Who can tell the fate of Kodak?
The reality is that it has just filed for bankruptcy protection.  Not the end of the world but it is pathetic to see a brand name of 130 years losing its market share.  In 2009 General Motors filing for bankruptcy protection needing a US government bailout to survive was an example of how the corporate managed to get a new life.  But the downfall of Kodak has been headline for some time.  Now it is hoped that with the loan from the government the company is able to sell its 1100 patents which they believe worth 1 billion.
Kodak has once led the market by its superior films and also CCD sensor in the early development of digital cameras. But its reputation no longer saves them from getting into trouble.  In the past, we used to say when we had a nice camera, we need nice films.

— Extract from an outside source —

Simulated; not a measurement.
{"formula": "KTl2UCl8", "space_group": "P2/m", "property": "magnetic ordering temperature, exchange couplings and magnons", "method": {"name": "r²SCAN+rVV10 fit to collinear orders' energies, with a classical Monte Carlo", "program": "The DFT code and UppASD 6.0.2", "known_error": "Our tests had too few crystals with such spins to give its error."}, "notes": ["These values belong to the calculated collinear order, which may well not be the real one, and another order would have others.", "The couplings are from the energies of collinear orders, with the relaxed crystal held. 14 runs were made, in cells of up to 24 atoms. The k-meshes have 12 to 18 points.", "The Curie–Weiss temperature is much rougher than an ordering temperature, and can have the wrong sign where couplings compete.", "With the same couplings, quantum spins S would have mean-field and Curie–Weiss temperatures (S + 1)/S times as large as these classical ones.", "The remaining notes are on the crystal's structure and ground state.", "A partly filled 5f shell has several states in r²SCAN, and a calculation can end in one that is up to 0.1 eV per atom above the lowest, with another gap and another ranking of the magnetic orders. In our tests against measurement, r²SCAN bound uranium's fluorides and chlorides too strongly, by 0.06 to 0.24 eV per atom, and most at its highest valences.", "The ground state's moments on uranium are the spins alone, without the orbital moments that spin–orbit coupling brings. The real moments on uranium, and their order, may be quite different, or they may vanish.", "r²SCAN puts the filled 5f levels of uranium too high and the empty ones too low, so the real gap may be much wider than r²SCAN's, as it was by 1.5 to 2 eV in our tests of three dioxides.", "r²SCAN+rVV10 can choose the wrong magnetic order, or give one to a crystal that really has none."], "caution": "Some of these results are doubtful; see the notes after them.", "values": {"curie_temperature_K": null}, "structure": {"cell": {"a": 5.828, "b": 9.322, "c": 7.517, "beta": 106.31}, "sites": [["K", "1a", 0, 0, 0], ["Tl", "2l", 0.5, 0.2286, 0.5], ["U", "1b", 0, 0.5, 0], ["Cl", "2m", 0.5235, 0, 0.2477], ["Cl", "2n", 0.4236, 0.5, 0.199], ["Cl", "4o", 0.067, 0.3017, 0.7856]], "relaxed_in": "r²SCAN+rVV10", "starting_structure": "a calculated one from the Alexandria database"}, "ground_state": {"method": "r²SCAN+rVV10", "program": "dft", "energy_above_hull_meV_per_atom": 65, "magnetic_order": "ferromagnetic", "kind_of_order_is_decided_in_this_method": false}, "notes_on_the_results": {"notes": ["Because of the f moments of U, none of the figures below is given as a value.", "They are fitted to E = −Σ J e·e over pairs of unit vectors, so a positive J favours parallel spins. There are 4 couplings, out to 9.3 Å, which take in those of longer bonds. Of the couplings, 1 is too small to tell from none, and taken as none. The fit misses the energies by 0.00 meV per spin, where those energies span 0.44 meV per spin. The spins are U 1.0 μB, by the orders' net moments. Spin–orbit coupling is left out, and the functional describes the f moments of U badly, so what follows may be far from the truth. One of the orders lies 0.11 meV per spin below the calculated order.", "The chief couplings in meV, each with the first atom's number of such neighbours: U–U +0.15 (2 at 5.83 Å), +0.01 (2 at 7.52 Å), −0.06 (2 at 8.12 Å).", "All of one atom's couplings add up to: U +0.20 meV.", "Cooled in UppASD, the model ends in a spiral or canted state, 0.10 meV per spin below this order. That gain is 50.1% of the cooled state's energy. In that state the U–U pairs at 7.52 Å that are parallel in this order have a mean cosine of −1.00, and the U–U pairs at 8.12 Å that are parallel in this order have a mean cosine of −1.00.", "In a classical Monte Carlo (UppASD) the cooled state orders at 0.58 K, against 1.6 K in mean field. That state isn't the collinear order that was calculated. In one direction its order has next to no stiffness, since its layers or chains are hardly coupled or since couplings cancel, and a lone layer or chain of such spins never quite orders. So the Monte Carlo's figure is only an estimate: the temperature at which the order spreads across the finite sample that was simulated, or across one of its layers. Whether and where the real crystal orders would depend on its anisotropy and on quantum fluctuations, which are left out. The Curie–Weiss temperature is +0.79 K for these classical spins.", "The remaining notes are on the crystal's structure and ground state.", "The crystal's relaxation moved far from the starting structure.", "The crystal's strongest bonds, judged by their lengths, formed layers before its relaxation, and now form a three-dimensional network.", "The magnetic order is undecided, since the lowest states are too close to rank with confidence.", "The gap depends on the order: in r²SCAN+rVV10 and on the same k-points, another state, with opposed spins and no net moment, has a gap that is 0.05 eV wider."]}, "run_times": {"this_property": ["r²SCAN+rVV10 single point, 14 runs (24 atoms, spin-polarised): from 12 s (16 k-points) to 27 s (12 k-points) on 16 vCPUs (Intel Xeon), summing to 4.1 min.", "UppASD, classical Heisenberg Monte Carlo temperature scan with the model's ground state (1 spin and 3 couplings per cell, supercells of some thousands of spins): 35 s on 16 vCPUs (Intel Xeon).", "Together these used 75 vCPU-minutes."]}}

No one has thought of one day the digital world combines two into one:  a camera with a sensor capable of capturing images.
In Kodak’s heydays, we only took Kodak films, no Fuji, Afga or Ilford because Kodak provided us with good reliable reference of developing and printing.  Kodak was the standard and it set the standard.
Like some companies, Kodak could not adjust itself to the digital age.  You may blame those photographers who have abandoned too early the sinking ship to embrace digital. In 2007 while travelling in Japan, I could still see photo stores selling rolls of film in bulks.  Although I was using a DSLR, it was obvious that many Japanese were still taking films.  Not sure the changes occurred in this country which was seriously hit by tsunami and earthquake on 11 March 2011.
Kodak may need to innovate if it could survive from this crisis.  This is a name many photographers wouldn’t want to see its oblivion.